→ Aim of the exercise
According to the text on definite integrals, what process leads to the definition of the definite integral?

→ Text for analysis
______

As discussed in the previous section, the process of Riemann sums leads to the definition of the definite integral. We can denote the definite integral as
\[\int_{a}^{b} f(x)dx = \lim_{n\to\infty} \sum\limits_{i=0}^{n-1} f(x_i)\Delta x\]
To evaluate a definite integral, we can express it as the difference of two antiderivatives at their end points.
\[\int_{a}^{b} f(x)dx = F(b) - F(a)\]
where \(F'(x)=f(x)\).
Example: Evaluate the definite integral \[\int_{1}^{4} \frac{y+4}{\sqrt{y}}dy\]
Solution:
First, we want to evaluate the integral
\[\int \frac{y+4}{\sqrt{y}}dy\]
This integral can be simplified by splitting the fraction and simplifying roots into fractional exponents
\begin{align} &\int \frac{y+4}{\sqrt{y}}dy \\=&\int \left(\frac{y}{\sqrt{y}} + \frac{4}{\sqrt{y}}\right)dy \\ =&\int \left( y^{\frac{1}{2}} + 4y^{-\frac{1}{2}} \right)dy \end{align}
Now we can evaluate the integral with constant c
\begin{align} =& \frac{y^{\frac{3}{2}}}{\frac{3}{2}} + \frac{4y^{\frac{1}{2}}}{\frac{1}{2}} + c \\ =& \frac{2y^{\frac{3}{2}}}{3} + 8y^{\frac{1}{2}} + c \end{align}
To evaluate the definite integral, we sub in the end points \([1,4]\)

______

→ Study material
Computed values

Formula & Space group & Functional & Volume [Å³/atom] \\
\hline
CaLa$_{31}$O$_{32}$Se$_{8}$S$_{16}$ & Pmm2 & DFT-r2SCAN & 21 \\
NaTaN$_{2}$ & R-3m & r2SCAN+rVV10 & 12 \\
CsBeSiH5 & P21/c & DFT-r2SCAN & 18 \\
Sc2AuGa & Fm-3m & DFT-r2SCAN & 19 \\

______

→ Task solution
The process of Riemann sums.